Task directions: Copy the records below verbatim, from the first line through the line containing "According to MS-B86bl, Mg2Pt9Au", inclusive, and output nothing else.

The data:
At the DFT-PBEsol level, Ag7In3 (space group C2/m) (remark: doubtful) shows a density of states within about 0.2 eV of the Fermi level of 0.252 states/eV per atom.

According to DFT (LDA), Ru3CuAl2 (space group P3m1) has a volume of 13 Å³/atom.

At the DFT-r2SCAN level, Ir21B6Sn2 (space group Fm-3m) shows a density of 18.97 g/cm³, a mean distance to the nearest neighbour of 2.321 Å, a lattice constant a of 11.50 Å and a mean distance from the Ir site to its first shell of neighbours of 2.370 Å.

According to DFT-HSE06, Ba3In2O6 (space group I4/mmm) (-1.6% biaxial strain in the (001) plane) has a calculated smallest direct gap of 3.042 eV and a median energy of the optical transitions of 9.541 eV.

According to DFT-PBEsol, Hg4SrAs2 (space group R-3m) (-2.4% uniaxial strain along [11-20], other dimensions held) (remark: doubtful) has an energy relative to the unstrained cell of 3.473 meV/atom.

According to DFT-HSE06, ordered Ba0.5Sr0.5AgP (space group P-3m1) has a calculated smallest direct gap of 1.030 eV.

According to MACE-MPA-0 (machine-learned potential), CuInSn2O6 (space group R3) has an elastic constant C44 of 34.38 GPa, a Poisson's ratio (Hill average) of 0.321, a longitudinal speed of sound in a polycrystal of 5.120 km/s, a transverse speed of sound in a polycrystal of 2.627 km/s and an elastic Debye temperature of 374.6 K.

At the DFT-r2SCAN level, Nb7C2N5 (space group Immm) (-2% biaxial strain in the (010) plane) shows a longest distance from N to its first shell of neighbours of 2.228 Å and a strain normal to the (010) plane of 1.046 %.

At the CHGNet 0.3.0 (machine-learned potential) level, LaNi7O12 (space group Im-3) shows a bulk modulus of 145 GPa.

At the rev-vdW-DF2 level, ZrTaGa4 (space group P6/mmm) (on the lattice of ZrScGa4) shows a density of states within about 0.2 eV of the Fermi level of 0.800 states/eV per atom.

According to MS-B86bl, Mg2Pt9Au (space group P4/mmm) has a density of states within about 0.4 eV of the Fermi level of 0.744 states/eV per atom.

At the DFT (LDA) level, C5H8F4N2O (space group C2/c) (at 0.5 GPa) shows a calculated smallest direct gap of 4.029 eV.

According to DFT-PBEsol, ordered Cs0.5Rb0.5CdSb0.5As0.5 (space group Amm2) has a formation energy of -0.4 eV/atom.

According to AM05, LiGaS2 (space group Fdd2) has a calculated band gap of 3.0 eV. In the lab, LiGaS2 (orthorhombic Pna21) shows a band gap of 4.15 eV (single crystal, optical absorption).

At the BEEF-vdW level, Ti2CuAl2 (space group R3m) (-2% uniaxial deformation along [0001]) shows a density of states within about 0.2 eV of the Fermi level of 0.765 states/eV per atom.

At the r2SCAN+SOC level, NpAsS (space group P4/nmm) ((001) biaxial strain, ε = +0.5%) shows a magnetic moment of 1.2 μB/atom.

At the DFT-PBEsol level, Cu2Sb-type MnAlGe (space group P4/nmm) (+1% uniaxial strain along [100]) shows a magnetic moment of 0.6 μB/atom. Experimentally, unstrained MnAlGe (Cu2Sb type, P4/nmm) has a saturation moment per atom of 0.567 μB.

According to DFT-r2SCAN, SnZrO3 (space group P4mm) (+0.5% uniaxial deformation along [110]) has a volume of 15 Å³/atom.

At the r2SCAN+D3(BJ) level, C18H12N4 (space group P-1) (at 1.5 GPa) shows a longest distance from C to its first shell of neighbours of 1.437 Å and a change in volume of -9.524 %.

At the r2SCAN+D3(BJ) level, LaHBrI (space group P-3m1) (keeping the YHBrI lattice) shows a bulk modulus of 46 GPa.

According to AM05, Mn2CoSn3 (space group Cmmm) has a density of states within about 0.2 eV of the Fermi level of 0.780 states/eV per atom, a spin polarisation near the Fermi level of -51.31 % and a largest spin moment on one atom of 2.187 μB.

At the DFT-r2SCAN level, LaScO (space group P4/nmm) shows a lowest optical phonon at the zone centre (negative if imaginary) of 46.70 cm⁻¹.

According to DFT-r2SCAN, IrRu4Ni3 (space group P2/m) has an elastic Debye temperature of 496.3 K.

Written solution:
At the DFT-PBEsol level, Ag7In3 (space group C2/m) (remark: doubtful) shows a density of states within about 0.2 eV of the Fermi level of 0.252 states/eV per atom.

According to DFT (LDA), Ru3CuAl2 (space group P3m1) has a volume of 13 Å³/atom.

At the DFT-r2SCAN level, Ir21B6Sn2 (space group Fm-3m) shows a density of 18.97 g/cm³, a mean distance to the nearest neighbour of 2.321 Å, a lattice constant a of 11.50 Å and a mean distance from the Ir site to its first shell of neighbours of 2.370 Å.

According to DFT-HSE06, Ba3In2O6 (space group I4/mmm) (-1.6% biaxial strain in the (001) plane) has a calculated smallest direct gap of 3.042 eV and a median energy of the optical transitions of 9.541 eV.

According to DFT-PBEsol, Hg4SrAs2 (space group R-3m) (-2.4% uniaxial strain along [11-20], other dimensions held) (remark: doubtful) has an energy relative to the unstrained cell of 3.473 meV/atom.

According to DFT-HSE06, ordered Ba0.5Sr0.5AgP (space group P-3m1) has a calculated smallest direct gap of 1.030 eV.

According to MACE-MPA-0 (machine-learned potential), CuInSn2O6 (space group R3) has an elastic constant C44 of 34.38 GPa, a Poisson's ratio (Hill average) of 0.321, a longitudinal speed of sound in a polycrystal of 5.120 km/s, a transverse speed of sound in a polycrystal of 2.627 km/s and an elastic Debye temperature of 374.6 K.

At the DFT-r2SCAN level, Nb7C2N5 (space group Immm) (-2% biaxial strain in the (010) plane) shows a longest distance from N to its first shell of neighbours of 2.228 Å and a strain normal to the (010) plane of 1.046 %.

At the CHGNet 0.3.0 (machine-learned potential) level, LaNi7O12 (space group Im-3) shows a bulk modulus of 145 GPa.

At the rev-vdW-DF2 level, ZrTaGa4 (space group P6/mmm) (on the lattice of ZrScGa4) shows a density of states within about 0.2 eV of the Fermi level of 0.800 states/eV per atom.

According to MS-B86bl, Mg2Pt9Au (space group P4/mmm) has a density of states within about 0.4 eV of the Fermi level of 0.744 states/eV per atom.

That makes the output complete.